### Exercise requirements
Find the line in the entries below that contains "tension 2.223 GPa". Repeat it exactly, and every line after it through the line that contains "cell 90.23 °".

BEGIN Recorded data

* MnP-type NiSi: DFT (PBE) lattice constant a 5.195 Å, lattice constant b 3.354 Å, lattice constant c 5.628 Å, density 5.878 g/cm³, mean distance to the nearest neighbour 2.289 Å, shortest distance from Si to its first shell of neighbours 2.289 Å; vs experiment: a = 5.15, b = 3.35, c = 5.6 Å (powder, X-ray diffraction, on the paper's own axes), density = 5.97 g/cm³ (orthorhombic, calculated from X-ray lattice constants)
* CdCl2 [R-3m], +2% biaxial strain in the (0001) plane: PBE+D3 energy relative to the unstrained cell 3.615 meV/atom, mean in-plane stress, positive in tension 1.284 GPa
* Al4B2N3P3 [P3m1, no. 156]: rev-vdW-DF2 lattice constant a 3.020 Å, lattice constant c 18.85 Å, density 2.950 g/cm³, mean distance to the nearest neighbour 1.963 Å
* AsP, sheet: HSE06@PBE calculated smallest direct gap 1.346 eV
* SnGeBi2Te5 [Cm, no. 8], +3.6% [100] uniaxial strain: DFT (PBEsol) calculated band gap 0.0 eV
* Zn3Mg2O5 [R-3m, no. 166], +2% [11-20] uniaxial strain: DFT (PBE) mean electron mass 0.24 m_e
* body-centered tetragonal ZnO, +2% [001] uniaxial strain: RPBE energy relative to the unstrained cell 1.642 meV/atom, uniaxial stress, positive in tension 2.223 GPa
* W3SnS6Se2 [Pm]: PBE+D3(BJ) lattice constant a 5.867 Å, lattice constant b 3.267 Å, lattice constant c 12.14 Å, density 7.285 g/cm³, mean distance to the nearest neighbour 2.449 Å, β of the conventional cell 90.23 °
* AlGa5P4As2 [Cm, no. 8]: PBE+D3(BJ) hole mass (harmonic mean over directions) 0.193 m_e
* Fe2O3 [R-3c, no. 167], +1% [11-20] uniaxial strain: DFT (PBE) lattice constant a 4.767 Å, lattice constant c 13.31 Å, density 6.022 g/cm³, mean distance to the nearest neighbour 1.894 Å, shortest distance from O to its first shell of neighbours 1.891 Å, longest distance from O to its first shell of neighbours 1.971 Å; vs experiment: unstrained Fe2O3 (hematite, R-3c): a = 5.04, c = 13.76 Å; unstrained Fe2O3 (α, R-3c): density = 5.24 g/cm³ (mineral)
* Nb2O5 [Cmmm, no. 65], +2% [001] uniaxial strain: DFT (PBE) (remark: doubtful) mean electron mass 0.38 m_e; vs experiment: unstrained Nb2O5 (phase not stated): electron mass = 3 m_e (density-of-states)
* Zr2Hf2Se5Te3 [Pm, no. 6]: PBE+D3(BJ) density of states within about 0.4 eV of the Fermi level 0.228 states/eV per atom
* GeOS [P4/nmm, no. 129]: PBE+D3(BJ) density of states within about 0.2 eV of the Fermi level 0.536 states/eV per atom
* AlYSc2O6 [P-6m2, no. 187]: mBJ mean electron mass 0.71 m_e
* Sn2Ba2Se3Te3 [Cm, no. 8]: DFT (PBEsol) density 5.603 g/cm³, mean distance to the nearest neighbour 2.879 Å, lattice constant a 16.66 Å, lattice constant b 5.300 Å, lattice constant c 7.750 Å, β of the conventional cell 101.3 °
* MoWSe2Te2 [P3m1, no. 156], biaxially strained by +1.5% in the (0001) plane: PET-MAD-S 1.6+D3(BJ) (machine-learned potential) energy relative to the unstrained cell 5.266 meV/atom, mean in-plane stress, positive in tension 2.417 GPa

END Recorded data

### Answer
* body-centered tetragonal ZnO, +2% [001] uniaxial strain: RPBE energy relative to the unstrained cell 1.642 meV/atom, uniaxial stress, positive in tension 2.223 GPa
* W3SnS6Se2 [Pm]: PBE+D3(BJ) lattice constant a 5.867 Å, lattice constant b 3.267 Å, lattice constant c 12.14 Å, density 7.285 g/cm³, mean distance to the nearest neighbour 2.449 Å, β of the conventional cell 90.23 °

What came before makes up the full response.